→ Reading text:
+ + +

Ultimate appeal of six-year-old lawsuit hinges on whether patents can be violated by software designed Stateside but packaged overseas

Microsoft presented oral arguments Wednesday before the U.S. Supreme Court in a 6-year-old patent lawsuit filed by AT&T whose outcome could require U.S. software companies to pay fines for patent-infringing software assembled in other countries.

At issue in the case is how the court will interpret an obscure section of U.S. patent law, Section 271F, which says that if a U.S. company makes product components in the U.S and supplies them to companies overseas — and the products assembled from those components result in patent infringements — the company must pay patent damages for products assembled overseas as well as those made stateside.

AT&T originally filed the case in federal court in New York in 2001 claiming that Microsoft infringed on one of its patents for digitally coding and decoding speech in its Windows OS. AT&T set out to recover damages not only from copies of Windows manufactured in the U.S., but also those made in other countries from the master disk of Windows that was sent to those countries and used to assemble computers with the OS installed.

+ + +

→ Task requirements:
According to the article on the Microsoft and AT&T patent case, which section of U.S. patent law is at issue?

+ + +

AlSr$_{2}$GeP (P2$_{1}$/m, no. 11), (010) facet, 16.9 Å film by HISS (remark: doubtful: it includes the strain energy of another functional's geometry) -> surface energy per unit area 0.9 J/m2
L12 AgPt$_{3}$ (Pm-3m, no. 221), (311) facet, 3.6 Å film by r²SCAN+SOC -> surface energy per unit area 1.7 J/m2
MoTi$_{3}$C$_{4}$ (I4/mmm, no. 139), (100) facet, 10.7 Å film by PET-OMat-S (machine-learned potential) -> surface energy per unit area 1.4 J/m2
Ba2SnBi2 (Immm), (010) surface, 11.1 Å film by PBEsol -> surface energy per unit area 0.5 J/m2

Calculated properties

Ce2CuAgO2S2 [No. 11], 2:2 superlattice / r²SCAN / density of states within about 0.4 eV of the Fermi level: 0.745 states/eV per atom / spin polarisation near the Fermi level: 81.71 % / largest spin moment on one atom: 0.828 μB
First-principles data

- Fm-3m NaBr(100) on P4/nmm PrOI(001): r2SCAN+rVV10 work of separation (WoS) 0.261 J/m², d_min (film–substrate) 3.27 angstrom, interface dipole 0.103 eV
- Nb3In (P4/mmm): r²SCAN incompressibility 150 GPa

+ + +

→ Result of the task:
Section 271F